Now Volvo Trucks has developed I-See, which operates like an autopilot and takes over gearchanging and utilises gradients to save fuel. I-See is linked to the transmission’s tilt sensor and obtains information about the topography digitally. The fact that the system is not dependent on maps makes it more dependable since it always obtains the very latest information. I-See can recall about 4000 gradients, corresponding to a distance of 5000 kilometres.
“I-See is an autopilot linked to the truck’s cruise control, taking over and handling gearchanges, throttle and brakes on gradients, ensuring they all operate in the most fuel-efficient way possible.
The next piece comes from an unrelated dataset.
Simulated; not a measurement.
{"capacitor": "A film of wurtzite Al₀.₆₇Sc₀.₃₃N (0001), 8 cation planes thick, at the polar bulk's lattice, on Pt(111) and under Ti-ended TiN(111)", "model": "It's a periodic stack of one domain at 0 K, with coherent interfaces that start abrupt, though the search may move their outermost anions. The two electrodes' slabs touch across the cell's boundary, which shorts the capacitor. The cell's area is 27.6 Å², each plane has 3 of the film's cations, and the electrodes are strained onto it. The alloy is one ordered arrangement, with the same composition in every layer, and its rarer cations in zigzag chains of neighbours across the film, so its gap can differ from a random alloy's. Unless a change is named, the film starts stoichiometric, in whole bilayers. Polarisation is counted from the flat, layered form's, so it points to the metal-polar face.", "method": "Plane-wave PAW DFT in VASP 6.6.1 at 520 eV, with 6 irreducible k-points, Gaussian smearing of 0.15 eV and no spin. For each face the learned potential PET-MAD proposed structures, from a basin-hopping search of the registry and the outermost atoms' places, at one orientation of the electrode. Where it found several low ones, they were ranked by three DFT steps each, in a film of 6 cation planes whose middle was held as in the bulk. PET-MAD alone chose the two electrodes' registry on each other. The whole stack's atoms and its third cell vector were then relaxed in r²SCAN+rVV10, with PET-MAD proposing the steps. Every other method is a single point on that structure. A barrier is the distance from the Fermi level to the film's band edge, extrapolated to its outermost cations along the straight line of the electrostatic potential at its middle's atoms, whose slope is the field. r²SCAN+rVV10's edges are those of a crystal that repeats the film's middle, on a Γ-centred mesh and without spin–orbit coupling. Each other method's edges are those, moved by its difference from r²SCAN+rVV10 in the bulk. r²SCAN+rVV10, PBEsol, LDA and RPBE, whose gaps are too small, are each self-consistent in the whole stack, as is TASK, whose gap is wider. The values with HSE06's edges keep r²SCAN+rVV10's potential and Fermi level in the stack. The polarisation is the Berry phase of the crystal that repeats the middle, and the displacement field adds the electrons' response to the field, by PBEsol's optical permittivity. A layer's offset is null where it lacks a fifth or more of the bulk's anions. A contact is a pair within 1.2 times the sum of its covalent radii, and isn't a bond where anions lie between two metals.", "known_errors": "These ideal interfaces miss our marks against measured ones, which are rough, oxidised and full of defects. So far 46 barriers with HSE06's edges are a mean of 0.5 eV (22%) off, and their changes between electrodes 0.4 eV (92%), with 75% of signs right. In GaN the Fermi level always came out too near the valence band, by up to 1.2 eV. In our own tests, HSE06 in the whole stack differed from its edges alone by a mean of 0.14 eV, and by up to 0.5 (16%). An electrode twice as thick moved two stacks' barriers by up to 0.07 eV (3%), and Quantum ESPRESSO matched VASP's PBEsol barriers to a mean of 0.01 eV (under 1%). The barriers' changes on switching also miss our mark. So far seven are a mean of 0.6 eV (128%) from measured ones, which is worse than guessing no change. SrRuO₃'s screening length on BaTiO₃ is 2.1 and 3.4 times two measured ones. An electrode twice as thick moved two stacks' changes by 0.05 eV (14 and 21%). The three built-in voltages that we have so far checked against measurements were a mean of 1.3 V (about 380%) off, and two had the wrong sign. These energies have no measured values to be checked against. Faces of nearly the same energy can have very different barriers, and the search can miss a lower one. In 19 cases that were searched again, 17 ended within 0.04 J/m² and about 0.2 eV (11%) in their barriers. Two, on NbN and TaC, differed by 0.5 and 0.9 J/m², the first with a barrier 0.8 eV (24%) away. Between HfO₂, Hf₀.₅Zr₀.₅O₂ and ZrO₂ on one electrode, beyond the usual shift between those films, a fifth of the barriers differed by over 0.25 eV (13% of their mean), and the worst by 2 eV, which can reverse the change on switching. So such a difference may come from the face that was found, and not from the film or electrode.", "numerical_checks": {"polarised_upwards": "The relaxation took 4 DFT points, and left a largest force of 0.015 eV/Å. A single point with spin ended with no moment over 0.05 µB. A finer k-mesh moves PBEsol's barriers by up to 0.009 eV (0.3% of its gap), and the voltage across the film from -0.139 to -0.125 V (by 10%).", "polarised_downwards": "The relaxation took 5 DFT points, and left a largest force of 0.026 eV/Å. A single point with spin ended with moments of up to 0.27 µB, on Pt, and an energy 0.011 eV a cell lower. A finer k-mesh moves PBEsol's barriers by up to 0.016 eV (0.6% of its gap), and the voltage across the film from -1.401 to -1.414 V (by 1%). Spin moves r²SCAN+rVV10's barriers by up to 0.001 eV (0.0% of its gap), and the voltage across the film from -1.543 to -1.544 V (by 0%)."}, "doubts": ["Some of these results are doubtful; see the notes after them."], "the_film's_bulk": {"lattice": "stress-free", "atoms_in_its_cell": 12, "that_cell's_r²SCAN+rVV10_edges_A": [5.636, 5.657, 4.96], "angles_deg": [90.0, 90.0, 119.9], "gaps_eV": {"r²SCAN+rVV10": 3.28, "PBEsol": 2.8, "LDA": 2.75, "RPBE": 2.94, "TASK": 3.93, "HSE06": 4.2}, "the_polar_phase's_r²SCAN+rVV10_polarisation_across_the_film_uC_per_cm2": 106.3, "its_PBEsol_optical_permittivity": 5.7}, "the_bottom_electrode": {"crystal": "fcc Pt", "face": "Pt(111)", "r²SCAN+rVV10_bulk_a_b_c_A": [3.935, 3.935, 3.935], "principal_strains_to_fit_the_film_percent": [1.8, 1.3], "atomic_planes": 5, "atoms_in_its_first_plane": {"Pt": 4}}, "the_top_electrode": {"crystal": "rock-salt TiN", "face": "Ti-ended TiN(111)", "r²SCAN+rVV10_bulk_a_b_c_A": [4.222, 4.222, 4.222], "principal_strains_to_fit_the_film_percent": [-5.1, -5.6], "atomic_planes": 7, "atoms_in_its_first_plane": {"Ti": 4}}, "on_switching": {"about": "Each polarity has its own lowest interfaces, so these include any change in their bonding or registry, which a real electrode may not follow. The effective screening length is ε₀ times the barrier's change over the displacement field's, and is negative where that bonding outweighs the imperfect screening. A thick film's change is scaled from the thin one's in proportion to the bulk's polarisation.", "the_bottom_electrode": {"electron_barrier_with_the_polarisation_pointing_away_less_towards_it_eV": {"r²SCAN+rVV10": -0.37, "PBEsol": -0.36, "LDA": -0.34, "RPBE": -0.36, "TASK": -0.37, "the_methods_agree_in_sign": "yes", "PBEsol_on_a_finer_k-mesh": -0.36, "r²SCAN+rVV10_with_spin": -0.37}, "r²SCAN+rVV10_scaled_to_a_thick_film_eV": -0.35, "r²SCAN+rVV10_effective_screening_length_A": -0.014}, "the_top_electrode": {"electron_barrier_with_the_polarisation_pointing_away_less_towards_it_eV": {"r²SCAN+rVV10": -1.04, "PBEsol": -0.9, "LDA": -0.88, "RPBE": -0.94, "TASK": -1.16, "the_methods_agree_in_sign": "yes", "PBEsol_on_a_finer_k-mesh": -0.93, "r²SCAN+rVV10_with_spin": -1.04}, "r²SCAN+rVV10_scaled_to_a_thick_film_eV": -0.99, "r²SCAN+rVV10_effective_screening_length_A": -0.041}, "built-in_voltage_as_the_top's_electron_barrier_less_the_bottom's_interpolated_to_no_displacement_field_V": {"r²SCAN+rVV10": -0.8, "PBEsol": -0.73, "LDA": -0.73, "RPBE": -0.73, "TASK": -0.97, "the_methods_agree_in_sign": "yes"}, "mean_of_the_two_electron_barriers_upwards_less_downwards_eV": {"r²SCAN+rVV10": 0.34, "PBEsol": 0.27, "LDA": 0.27, "RPBE": 0.29, "TASK": 0.4, "the_methods_agree_in_sign": "yes"}, "energy_polarised_upwards_less_downwards_J_per_m2": {"r²SCAN+rVV10": 2.9, "PBEsol": 2.94, "LDA": 3.02, "RPBE": 2.86, "the_methods_agree_in_sign": "yes", "PBEsol_on_a_finer_k-mesh": 2.95, "r²SCAN+rVV10_with_spin": 2.9}, "r²SCAN+rVV10_voltage_on_the_top_electrode_that_would_make_both_equally_stable_to_first_order_V": -1.29}, "polarised_upwards": {"outcome": "It stays polar, with 100% of the bulk's polarisation across its middle.", "between_the_outermost_cation_planes_A": 17.39, "barriers_at_the_bottom_and_top_eV": {"HSE06's edges on r²SCAN+rVV10's line-up": {"for_electrons": [2.22, 2.08], "for_holes": [1.99, 2.13]}, "r²SCAN+rVV10": {"for_electrons": [1.88, 1.74], "for_holes": [1.42, 1.55]}, "PBEsol": {"for_electrons": [1.57, 1.43], "for_holes": [1.24, 1.38]}, "LDA": {"for_electrons": [1.53, 1.37], "for_holes": [1.23, 1.39]}, "RPBE": {"for_electrons": [1.67, 1.55], "for_holes": [1.29, 1.41]}, "TASK": {"for_electrons": [2.37, 2.12], "for_holes": [1.57, 1.82]}, "PBEsol_on_a_finer_k-mesh": {"for_electrons": [1.56, 1.44], "for_holes": [1.25, 1.37]}}, "upward_field_in_the_film_MV_per_cm": {"r²SCAN+rVV10": -0.8, "PBEsol": -0.8, "LDA": -0.9, "RPBE": -0.7, "TASK": -1.4}, "r²SCAN+rVV10_in_the_middle": {"upward_polarisation_of_its_structure_at_no_field_uC_per_cm2": 105.9, "upward_displacement_field_uC_per_cm2": 105.5, "strain_across_the_film_percent": -0.1}, "r²SCAN+rVV10_cation_planes_from_the_bottom": {"height_A": [0.0, 2.51, 4.99, 7.46, 9.94, 12.42, 14.9, 17.39], "cations'_offset_above_their_layer's_anions_A": [0.43, 0.5, 0.5, 0.5, 0.5, 0.5, 0.49, 0.53], "that_offset_in_the_bulk_A": [0.5, 0.5, 0.5, 0.5, 0.5, 0.5, 0.5, 0.5], 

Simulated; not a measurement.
{"material": "amorphous Cu₆₉Hf₃₁", "nominal_atomic_percent": {"Cu": 69.0, "Hf": 31.0}, "how_its_cells_were_made": "The learned potential PET-MAD-S 1.6 cooled 6 melts of about 100 atoms (starting temperature 1700 to 2000 K) at 14 to 16 K/ps, with its pressure corrected to DFT's, to 45% of their starting temperature, and then to 300 K in a few ps. VASP, in r²SCAN at one k-point, without spin, then relaxed each glass's atoms and volume at 0 K. So fast a quench leaves more disorder than a real glass has, and the composition may really crystallise or unmix.", "cells": 6, "density": {"method": "The volume that VASP's r²SCAN gave after the learned potential's quench.", "known_error": "Against 31 measured amorphous metals it was 3% high on average, and its root-mean-square error in a change was 9%.", "g_per_cm3": 11.2}, "resistivity": {"method": "Calculated by the Kubo–Greenwood formula, in r²SCAN without spin, by our plane-wave PAW DFT code, at 500 eV on a shifted 3×3×3 mesh. The formula's delta function is broadened to a half-width of 0.1 eV at 1/e of its height. The cells' conductivities are averaged over the axes and then over the cells. The structure is VASP's relaxed one, with no thermal motion, so the temperature enters only by the Fermi function. Spin–orbit coupling, localisation beyond the cell, and a real sample's impurities, voids and surfaces are left out.", "known_error": "It narrowly missed our bar on 93 measured amorphous metals with under 40% of Mn, Fe and Co. It was about 10% low on average, and the root-mean-square error of the logarithm was 26% (32% among films), against 53% for one constant. By a split made afterwards, the 71 that are based on transition metals give 21% against 28%, with 83% of clearly different pairs in the right order, where our bar is 85%. All ten that measure over 300 µΩ cm came out at 0.4 to 0.7 of that. Only one of the 93 held nitrogen, and none was a boride or phosphide of an early transition metal.", "numerical_tests": "In tests on other cells, a 4×4×4 mesh moved seven resistivities by −2 to +7%. In PBEsol, 200 atoms moved three glasses' by about 1%, and raised a better conductor's by 19%. Our own sum on VASP's matrix elements agreed within 3% in three cells, in r²SCAN and PBEsol.", "cautions": ["Some of these results are doubtful; see the notes after them."], "at_300_k_microohm_cm": 165.0, "its_standard_error_over_the_cells": 4.0, "by_cell_microohm_cm": {"1": 183.0, "2": 168.0, "3": 159.0, "4": 163.0, "5": 164.0, "6": 157.0}, "at_other_broadenings_microohm_cm": {"0.05 eV": 182.0, "0.2 eV": 159.0, "0.4 eV": 155.0}, "notes_on_the_results": {"cautions": ["In cell 1, the program found no broadening at which the conductivity is level at 300 K.", "Among the checked alloys that were calculated at 100 to 200 µΩ cm, one constant did as well as this method (22%), so a small difference from another such alloy may not be real."]}}, "thermal_conductivity": {"method": "The electrons' part is from the same Kubo–Greenwood sums, in r²SCAN without spin, by our plane-wave PAW DFT code. The vibrations' part is by the harmonic theory of Allen and Feldman, in r²SCAN without spin, by our plane-wave PAW DFT code. That relaxed the atoms of cells 1 and 2 again, and found the force constants by perturbation theory, at 500 eV and Γ with the levels smeared by 0.2 eV. They were interpolated to 4×4×4 wavevectors, and the theory's delta function was given a standard deviation of 0.47 to 0.48 meV. The structure is frozen at every temperature. Anharmonicity and the long free paths of sound waves are left out.", "known_error": "It failed our check on 17 totals from laboratories, with a root-mean-square error of the logarithm of 44%, against 42% for a guess from one resistivity for all. Without one paper's three Fe–Sn films, whose values are indirect, those are 27 and 39%. By a split made afterwards, the seven non-magnetic ones, all bulk glasses of Zr or Pd, give 9 and 15%, but are too few to judge by. The electrons' part has the resistivity's error. In five non-magnetic glasses the vibrations' part was 0.4 to 0.8 of what the measured total leaves after the Wiedemann–Franz law. Only room temperature was compared.", "cautions": ["Some of these results are doubtful; see the notes after them."], "total_at_300_k_w_per_m_k": 4.9, "electrons_part_at_300_k_w_per_m_k": 4.4, "their_lorenz_number_v2_per_k2": 2.42e-08, "vibrations_part_at_300_k_w_per_m_k": 0.5, "total_by_temperature_w_per_m_k": {"100 K": 1.89, "150 K": 2.67, "200 K": 3.41, "250 K": 4.15, "300 K": 4.9, "400 K": 6.4, "500 K": 7.93, "600 K": 9.5}, "notes_on_the_results": {"cautions": ["In cell 1, some interpolated modes away from Γ are imaginary, and are left out."]}}, "thermopower": {"method": "The same Kubo–Greenwood sums, in r²SCAN without spin, by our plane-wave PAW DFT code.", "known_error": "It isn't converged in the mesh or the broadening, and halving or doubling that flipped its sign in about a third of 270 alloys. In three papers' nine glasses, eight of them based on Ca or Ga, its sign was right, and its root-mean-square error was 4 µV/K, against 6 for guessing zero. It didn't follow their changes with composition.", "at_300_k_microvolt_per_k": 1.5, "its_standard_error_over_the_cells": 1.0, "at_other_broadenings_microvolt_per_k": {"0.05 eV": 2.9, "0.2 eV": 2.1}}, "density_of_states": {"method": "Our sums over the same levels, in r²SCAN without spin, by our plane-wave PAW DFT code, each broadened by exp(−x²/s²) with s = 0.15 eV, and counting both spins.", "known_error": "It wasn't checked against measurements. A measured Sommerfeld coefficient is larger than the bare one, by the electrons' coupling to vibrations and spins.", "at_the_fermi_level_per_ev_and_atom": 0.56, "bare_sommerfeld_coefficient_mj_per_k2_and_mole_of_atoms": 1.3, "by_depth_below_the_fermi_level_per_ev_and_atom": {"0.5 eV": 0.59, "1 eV": 0.54, "1.5 eV": 0.51, "2 eV": 0.59, "2.5 eV": 1.99, "3 eV": 2.92, "3.5 eV": 2.78, "4 eV": 2.92, "4.5 eV": 1.94, "5 eV": 1.23, "5.5 eV": 0.45, "6 eV": 0.25, "6.5 eV": 0.21, "7 eV": 0.15, "7.5 eV": 0.1, "8 eV": 0.1}}, "thermodynamics": {"method": "Our harmonic sums over the modes of cells 1 and 2, in r²SCAN without spin, by our plane-wave PAW DFT code, at constant volume and with no part for electrons or spins.", "known_error": "They weren't checked against measurements. They leave out anharmonicity, expansion, the glass transition and the configurational entropy.", "heat_capacity_j_per_g_k": {"100 K": 0.175, "150 K": 0.211, "200 K": 0.227, "250 K": 0.235, "300 K": 0.24, "400 K": 0.245, "500 K": 0.247, "600 K": 0.249}, "vibrational_entropy_at_300_k_j_per_k_and_mole_of_atoms": 37.5, "zero_point_energy_mev_per_atom": 27.0}, "run_times": ["r²SCAN ground state and Kubo–Greenwood sums in our DFT code, 6 runs (99 to 101 atoms): 337 to 442 s each on 16 vCPUs (AMD EPYC).", "r²SCAN relaxation, perturbation theory and Allen–Feldman sums in our DFT code, 2 runs (99 to 101 atoms): 1,316 to 1,369 s each on 16 vCPUs (AMD EPYC)."]}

I-See freewheels as much as possible – so on certain stretches of road no fuel is used at all,” explains Hayder Wokil, product manager at Volvo Trucks. “In this way fuel consumption can be cut by up to 5%. This figure is based on the results of simulations and tests on public roads. I-See requires use of the cruise control, and we know that on average drivers use cruise control about half the time. For a truck in normal operation, covering 140,000 kilometres a year, the saving will be about 1000 litres of fuel annually. This makes a big difference to the haulage firm’s profitability,” says Hayder Wokil.
I-See carries out six different operations to utilise the kinetic energy to the very maximum. For instance, I-See accelerates up hills, remains in a high gear for as long as possible and freewheels on descents to exploit the truck’s weight as a propulsion motor. Other factors that make a difference are air resistance and the truck’s weight. All told the system has to keep track of and process a lot of information. Many truck drivers who test I-See will recognise the driving style it adopts. And the last, I-See will become available on the market in 2013.